Surface coatings that significantly increase the wear coefficient of light alloys include hard anodising, nitriding, electroless nickel plating and plasma electrolytic oxidation.

Plasma Electrolytic Oxidation (PEO)

Plasma electrolytic oxidation is an advanced surface coating solution for light alloys. Coatings are created by applying a current to a component in an electrolyte bath, like anodising. However, by applying higher voltages and complex electrical regimes, PEO instigates plasma discharges. This helps create a compliant, highly adhesive layer with high hardness.

One of the key features of the process is the control scientists have over the resultant coating. By altering the electrolyte composition, voltage, electrical regime and component fixture, the coatings characteristics can differ. This enables materials scientists to create bespoke-to-application coatings that provide the wear resistance necessary for the requirements of the design.

PEO coating structural metallurgical factors improve wear resistance

PEO grows a crystalline oxide film coating on the underlying substrate that has an irregular porous microstructure, as shown in figure 1. Pore length ranges from nm to microns, as can been seen in figure 2.

The irregular structure reduces adhesive wear, as the irregular surface is difficult to bond. The oxide layer is partially formed from the substrate and is tightly bonded. Together with the irregular crystalline structure, it provides a friction-bearing surface that has high strain tolerance and hardness. The edges of the coating around complex shapes are crack free. This prevents impurities lodging in the surface and causing abrasive wear.


Figure 1: Crystalline oxide film

Source: University of Cambridge, The Gordon Laboratory

Further customisation of the surface coating is possible by adding secondary, or duplex coatings. This is again due to the irregular porous microstructure, which provides an excellent surface for adhering additional coating layers. A fluorocarbon-based duplex layer, or sealer, can be introduced that increases lubricity, reduces friction and therefore reduces wear.


Figure 2: Irregular surface structure of PEO surface coating.

Source: Reproduced under a creative commons licence. No owner specified.

As highlighted above, hardness is one of the key components of the wear coefficient. When compared to other materials and surface coatings, PEO has significantly greater sliding wear resistance, as shown in figure 3 below.


Figure 3: PEO wear resistance compared to other materials and coatings.

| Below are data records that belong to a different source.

ScSe<sub>3</sub> [#63]
functional: vdW-DF-cx
E<sub>f</sub>: -1.09 eV/atom

Ru2Ge3 [Pbcn]
functional: LDA
net spin moment: 0.00 Bohr magnetons per atom

ScAl<sub>7</sub>N<sub>8</sub> [#8], Va<sub>N</sub><sup>0</sup>
functional: r2SCAN
vacancy-induced change in total magnetic moment: 1 μB

Pd<sub>5</sub>B [#14], N<sub>i</sub>
functional: r2SCAN
binding energy E<sub>b</sub> of one inserted N atom: -2.10 eV
volume occupied by a single inserted N atom: 11.4 Å^3
total magnetic moment of the cell with one extra N atom relative to the pristine cell: 0.00 μB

Computed values

crystal; space group; functional; remark; magnetic moment [Bohr magnetons per atom]
Eu2O2Br; P-3m1; r2SCAN; the magnetic order is undecided; 2.60
RbAu2As4; I4/mmm; r2SCAN+rVV10; -; 0.00
Zr4Ni3Rh; Amm2; r2SCAN; -; 0.00
Pa4VS5; R-3m; r2SCAN; the magnetic order is undecided; 0.04
AgRuF7; C2; r2SCAN; -; 0.00
NaMnSn2S6; P312; PBE; -; 0.00
CeOF2; P63/mmc; r2SCAN; -; 0.00
TiSnSe2S; Pnma; HSE06+D3; -; 0.00
caesium magnesium bromide (CsMgBr3); P63/mmc; HSE06; -; 0.00
CsMgAuSe2; Cmme; r2SCAN; -; 0.00
Mn2CrO6; P1; r2SCAN+U; -; 0.56
HgMnWBr7; C2; r2SCAN+U+rVV10; -; 0.50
First-principles data

wurtzite cadmium monosulfide, (0001) in-plane biaxial strain of +0.5%
functional: MS2
volume per atom: 25.6 Å^3/atom
observed: unstrained CdS (P63mc): volume = 25.12 Å³/atom (diffraction)

wurtzite boron monophosphide, at p = 4 GPa
functional: DFT-PBEsol
volume per atom: 11.3 Å^3/atom
observed: BP (F-43m) at ambient pressure: volume = 11.77 Å³/atom (diffraction)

First-principles data

## CsZn4BO11P2 (space group P21/m)
DFT (r2SCAN) results
modulus of rigidity: 16.6 GPa
modulus of elasticity: 44.8 GPa
Poisson's ratio σ: 0.35
density: 3.82 g/cm³
bulk modulus under hydrostatic loading: 43.5 GPa
elastic anisotropy index Aᵁ: 4.3

## Sr2AuN (space group R3m)
DFT (r2SCAN) results
m_h* (ab plane): 8.0 mₑ
hole mass parallel to the c-axis: 9.3 mₑ

## intermetallic V5WMn4 (space group P4/mmm)
DFT (r2SCAN) results
bandgap calculated with spin–orbit coupling (SOC): 0.00 eV

## manganese aluminum hydride MnAl2H5 (space group I4mm)
DFT (r2SCAN) results
formation energy: 0.0 eV atom⁻¹

## CuAu2Zn (space group P4/mmm)
DFT (r2SCAN) results
wavelength of the dip in reflectivity: 420 nm
R_min at the reflectivity dip: 48 %

## UHCl2 (space group P63/mmc)
r²SCAN+rVV10 results
m_h* (ab plane): 18 mₑ

## LiCs2HSe (space group Amm2)
r²SCAN+rVV10 results
hole mass parallel to the c-axis: 2.4 mₑ
effective hole mass parallel to a: 3.7 mₑ
hole eff. mass (b direction): 4.6 mₑ

## Rb4OBr2 (space group I4/mmm)
r²SCAN+rVV10 results
occupation n_4p per Rb atom: 6.0
mean energy of the filled rubidium 4p states measured from the valence band edge: -11.93 eV
occupation n_2p per O atom: 5.4
mean energy of the filled oxygen 2p states measured from the valence band edge: -0.64 eV
occupation n_4p per Br atom: 5.7
mean energy of the filled bromine 4p states measured from the valence band edge: -4.16 eV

DFT results

When La2PbSnS6 (P2_1/c) (uniaxially strained by -2.4% along [100]) is calculated with PBEsol, the average volume per atom is 24.3 Å³/atom.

First-principles data

* NaCaBi (space group F-43m): HSE06 calculated band gap 1.6 eV
* S5O4 (space group No. 82): rev-vdW-DF2 density 2.45 g/cm³, energy above competing phases 144 meV/atom
* K4BaU3O12 (space group Im-3m): HSE06 calculated band gap 3.9 eV
* TiCu (space group No. 51): PBE largest atomic moment 0.52 μB, magnetisation 0.30 T, size of the spin polarisation at Fermi level 41 %, lead of parallel spins over the best other order 5.9 meV per magnetic atom
* GaI3 (space group No. 23): r²SCAN+D4 formation energy -0.5 eV per atom [measured: GaI3 (orthorhombic): formation enthalpy = -238.9 kJ/mol, or -0.619 eV/atom]
* CsMn4As3 (space group No. 123): r²SCAN+rVV10 formation energy -0.6 eV per atom
* La2ZrO5 (space group No. 12): PBE formation energy -3.5 eV per atom
* PbAuF8 (space group C2/m): PBE largest atomic moment 0.37 μB, magnetisation 0.00 T, lead of parallel spins over the best other order -22 meV per magnetic atom
* TiCuAl (space group No. 38), treated as non-magnetic: r2SCAN formation energy -0.3 eV per atom
* LaPt2Tl (space group P63/mmc): r2SCAN net magnetic moment 0.0 μB per atom
* YTh2S4 (space group No. 123): r2SCAN shear modulus 45 GPa, Young's modulus 116 GPa
* NiFe2VO6 (space group No. 7): r2SCAN density 5.35 g/cm³, energy above competing phases 57 meV/atom, cohesive energy 5.41 eV/atom
* LuCu2BS4 (space group No. 121): r2SCAN volume 16 Å³ per atom
* Cs4Sn5 (space group I4mm): r2SCAN formation energy -0.3 eV per atom
* La2Co3Si5 (space group No. 72), treated as non-magnetic: r2SCAN formation energy -0.6 eV per atom
* Th2NbN3 (space group No. 71): r2SCAN volume 16 Å³ per atom
* ThUC2 (space group I41/amd): r2SCAN formation energy -0.3 eV per atom
* Rb2AuBi (space group No. 63): r²SCAN+rVV10 bulk modulus 17 GPa
* Na3MgAsS (space group No. 11): r²SCAN+rVV10 volume 21 Å³ per atom
* KCr3Se3S2 (space group P21/m): PBE volume 21 Å³ per atom
* Ti2FeRuB2 (space group Pmn21): PBEsol largest atomic moment 0.91 μB, magnetisation 0.00 T, size of the spin polarisation at Fermi level 0.0 %, lead of parallel spins over the best other order -7 meV per magnetic atom
* Sc2Al3Si2 (space group No. 12): PBE formation energy -0.5 eV per atom
* PbFeU6O16 (space group No. 71): r²SCAN+U+rVV10 density 10.37 g/cm³, energy above competing phases 4 meV/atom, states at Fermi level 0.31 per eV per atom
* Ca2TiGeO6 (space group No. 14): HSE06 volume 11 Å³ per atom
* LaP2 (space group Pnma): r2SCAN volume 23 Å³ per atom [measured: LaP2 (Cc): volume = 22.77 Å³/atom (diffraction)]
* TlPd2Se3 (space group No. 164): r²SCAN+rVV10 density 8.04 g/cm³, energy above competing phases -49 meV/atom, cohesive energy 3.67 eV/atom
* Cs7Fe4As4I5 (space group No. 123): r2SCAN density 4.93 g/cm³, energy above competing phases 62 meV/atom, cohesive energy 3.09 eV/atom, states at Fermi level 0.20 per eV per atom
* CsPSO6 (space group No. 11), temperature: 300: Boltzmann equation in r²SCAN+rVV10 mean lattice thermal conductivity at 300 K by the Boltzmann equation in r2SCAN 2.41 W/(m K)
* LiScGe (space group No. 186): r2SCAN volume 17 Å³ per atom
* Rb2NiP2 (space group Pnma): r2SCAN formation energy -0.5 eV per atom
* HfSe2S3 (space group No. 63): HSE06 calculated band gap 0.2 eV
* Ti4GaAs (space group No. 97): r2SCAN formation energy -0.6 eV per atom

BaPd2Sn [R-3m]
functional: MACE-MPA-0 (machine-learned potential)
formation energy per atom: -0.69 eV per atom

monoclinic AuSbS2 [Pm]
functional: r2SCAN+D4
formation energy per atom: -0.08 eV per atom

monoclinic Sr5CaO6 [C2/m]
functional: LDA
remark: doubtful: it includes the strain energy of another functional's geometry
formation energy per atom: -3.14 eV per atom

monoclinic ordered Zr0.5Ti0.5Ge0.5Si1.5 [C2]
functional: r2SCAN
formation energy per atom: -0.47 eV per atom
DFT results

DFT-r2SCAN predicts that SmGaSb₂ (samarium gallium antimonide) (space group No. 20) has a formation energy per atom of -0.75 eV/atom.
DFT-PBE predicts that LuOs2 (space group Fd-3m) has a formation energy per atom of -0.29 eV/atom.
DFT-HSE06 predicts that GeTe (space group No. 62) has a calculated direct gap E_g^dir of 0.82 eV.
DFT-r2SCAN gives Cs₂As₃ (cesium arsenide) (space group No. 69) a net magnetization of 0.00 μB/atom.
DFT-r2SCAN gives intermetallic CsPb₃ (space group No. 225) a volume of 49.1 Å3/atom.
DFT-PBEsol gives Ta₈HgSe (tantalum mercury selenide) (space group No. 99) (compare: mixture) a volume calculated with the PBEsol functional of 18.29 Å3/atom and an E_f (PBEsol) of -0.071 eV/atom.
r2SCAN+U gives Cr₂O₅ (chromium oxide) (space group No. 12) a net magnetization of 0.00 μB/atom.
HSE06 with spin-orbit coupling predicts that RbAuCl₄ (rubidium gold chloride) (space group No. 15) has a calculated energy band gap of 3.16 eV. When it is measured, the optical gap is 2.37 eV (layered ABX4 type, monoclinic, powder absorption spectroscopy).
Computed values

LiZnAuSn intermetallic (F-43m) / DFT-LDA / formation energy: -0.3 eV per atom
CsCl-type SiRu / AM05+SOC / density of states within about 0.2 eV of the Fermi level: 0.113 states/eV per atom
SrPbTi2O6 (P4/mmm), +0.75% biaxial strain in the (001) plane / GGA-PBEsol / lowest optical phonon at the zone centre (negative if imaginary): -156.6 cm⁻¹
IrCo intermetallic (R-3m) / GGA-PBE / density of states within about 0.4 eV of the Fermi level: 1.304 states/eV per atom / largest spin moment on one atom: 1.590 μB
Cs2SiCl2F4 (I4/mmm), -0.5% biaxial strain in the (110) plane / GGA-PBEsol / hole mass (harmonic mean over directions): 2.008 m_e / energy relative to the unstrained cell: 0.212 meV/atom / mean in-plane stress, positive in tension: -0.088 GPa
CoAuSn8 intermetallic (C222) / GGA-PBEsol / volume: 23 Å³ per atom
Ni (I4/mmm) / GGA-PBE / density: 8.935 g/cm³ / mean distance to the nearest neighbour: 2.427 Å / lattice constant a: 2.911 Å / lattice constant c: 2.574 Å / mean distance from the Ni site to its 14 nearest neighbours: 2.587 Å [lab value: Ni (Fm-3m): density 8.9 g/cm³ (fibre)]
cubic AlAs, -1% uniaxial strain along [111] / r2SCAN+D4 / volume: 23 Å³ per atom [lab value: unstrained AlAs (F-43m): volume 22.67 Å³/atom (diffraction)]
AlB2-type NbB2 (P6/mmm), +2.4% biaxial strain in the (0001) plane, other dimensions held / optB88-vdW (remark: without LO-TO splitting) / highest zone-center phonon frequency: 676 cm⁻¹
zirconium palladium germanide ZrPdGe2 (Pmc2_1) / PET-OMat-S (machine-learned potential) / bulk modulus: 113 GPa
lead selenide PbSe, free-standing 2D crystal, +2.4% biaxial strain in its plane / GGA-PBE / hole mass (harmonic mean over directions): 0.159 m_e / energy relative to the unstrained cell: 11.19 meV/atom / mean in-plane stress, positive in tension: 1.481 N/m
Pb3ZrNb2O9 (Cmmm) / r²SCAN / density: 8.421 g/cm³ / mean distance to the nearest neighbour: 2.197 Å / lattice constant a: 5.806 Å / lattice constant b: 17.31 Å / lattice constant c: 4.092 Å / mean distance from the Nb site to its 6 nearest neighbours: 2.029 Å
NiPtCd2Al8 intermetallic (P2/m) / DFT-LDA / calculated band gap: 0.0 eV
indium gallium phosphide InGa2P3 (I-4m2) / PET-OMat-S (machine-learned potential) / elastic constant C44: 52.54 GPa / Poisson's ratio (Hill average): 0.256 / Vickers hardness (empirical estimate): 6.108 GPa / longitudinal speed of sound in a polycrystal: 5.391 km/s / transverse speed of sound in a polycrystal: 3.087 km/s / elastic Debye temperature: 360.9 K
lithium chromium sulfide LiCrS2 (P-3m1) / DFT-LDA / volume: 15 Å³ per atom [lab value: volume 15.57 Å³/atom (diffraction)]
TaCuAl intermetallic (Amm2), at 4 GPa / EAM (force field) / volume: 15 Å³ per atom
First-principles data

| formula | space group | functional | lowest zone-centre optic mode frequency (negative when imaginary) [cm-1] |
|---|---|---|---|
| ClNNi$_{2}$ | #156 | PET-OMat-S (machine-learned potential) | -59.99 |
RhBi3 in Pnma by r2SCAN+rVV10 → L* value 80, a* (CIELAB colour) -1, CIELAB b* (+ yellow, − blue) 1, CIELAB chroma C* 1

Calculated properties

rutile SnO$_{2}$ (P4$_{2}$/mnm, #136), strontium substituting for tin | r2SCAN meta-GGA | nearest-neighbour Sr–O distance, charge state 0: 2.22 Å | Sr off-site displacement, q = 0: 0.53 Å | nearest-neighbour Sr–O distance, charge state -1: 2.26 Å | Sr off-site displacement, q = -1: 0.09 Å | nearest-neighbour Sr–O distance, charge state -2: 2.26 Å | Sr off-site displacement, q = -2: 0.01 Å
Ga vacancy containing extra H near the interface of amorphous Al$_{2}$O$_{3}$ on amorphous InGa$_{3}$Zn$_{2}$O$_{8}$, in the amorphous InGa$_{3}$Zn$_{2}$O$_{8}$, 2.2 Å away from interface 1 | HSE06 hybrid DFT (remark: one site in one model) | net magnetic moment (spin only) in charge state +1: 1 Bohr magnetons | H–O bond length, the shortest bond of the H atom, in charge state +1: 0.976 Å | atomic charge of H in the intrinsic atomic orbital basis, charge state +1: 0.39 e | largest Hirshfeld atomic magnetic moment, on O, in charge state +1: 0.55 Bohr magnetons
the reaction CF3C(O)2CHC(O)O* → CF3C(O)O* + CHC(O)O* on Cu(111) | optB88-vdW//rev-vdW-DF2 (remark: not checked against measurements) | reaction energy with each species adsorbed separately: -0.34 eV
Pd$_{2}$Si (P$\bar{6}$2m, #189), randomly placed Si vacancies, 3.2 defects per 100 lattice sites, i.e. 10% of the Si sublattice | DFT (PBEsol) (remark: many defects may have changed form on relaxing) | N(E$_{F}$): 0.31 states/(eV atom)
Formula, System, Functional, Remark, Result
interstitial H atom near the interface of Al2O3 with GaN(0001), "in the GaN layer, 2.5 Å from its Ga-polar (0001) boundary with Al2O3 (interface 1), +1 state bonded to 1 N, -1 state to 2 Ga", DFT-HSE06, one site in one model; a metastable level; this method missed its lab check, "Fermi level position above the GaN VBM where the stable charge state changes between 0 and -1 1.76 eV; E_CBM(GaN) − ε(0/-1) 1.45 eV; thermodynamic charge-state transition energy (0/-1) measured from the valence band top of amorphous Al2O3 2.16 eV; separation between the amorphous Al2O3 conduction-band edge and the 0/-1 trap level, E_C − E_t 3.28 eV"
gaseous WCl(OH)⁺, "quartet, cation of: chloro(hydroxo)tungsten", ωB97X-D3(BJ), -, Hirshfeld atomic charge of W 0.89 e; Hirshfeld atomic charge of Cl 0.05 e; Hirshfeld charge on the hydroxyl group 0.06 e; spin population (Hirshfeld) of the tungsten atom 2.97; spin population (Hirshfeld) of the chlorine atom 0.02; Hirshfeld ρ_s(OH ligand) 0.01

## ZrSeTe [P63mc, #186]
DFT (LDA) results
formation energy: -0.99 eV per atom

## HfVS4, sheet, +1.6% uniaxial strain in its plane, at right angles to a shortest lattice vector
DFT-PBEsol results
lattice constant a: 3.384 Å
lattice constant b: 5.984 Å
mean distance to the nearest neighbour: 2.404 Å
height between the outermost atoms: 2.940 Å
shortest distance from S to its first shell of neighbours: 2.378 Å
longest distance from S to its first shell of neighbours: 2.516 Å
Calculated properties

Ni6MnFe5 in Cm; GGA-PBEsol; average distance from Fe to its 12 nearest neighbors 2.490 Å; average distance from Mn to its 12 nearest neighbors 2.496 Å
FeCo4Ir7 in P2/m; r²SCAN; average distance from Fe to its 12 nearest neighbors 2.627 Å; average distance from Co to its 12 nearest neighbors 2.626 Å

Source: Keronite whitepaper PEO sealers.


Sliding wear resistance is an essential property for light alloys used in high performance applications. Materials with a high wear coefficient resist wear and are less likely to fail when used in sectors such as aerospace, automotive, oil and gas and industry. Light alloys typically have low wear coefficients, but surface coatings can improve this. PEO’s unique crystalline oxide film coating with an irregular porous microstructure provides light alloys with a sliding wear-resistant surface. PEO coatings enable high performance applications to benefit fully from the strengths of light alloys.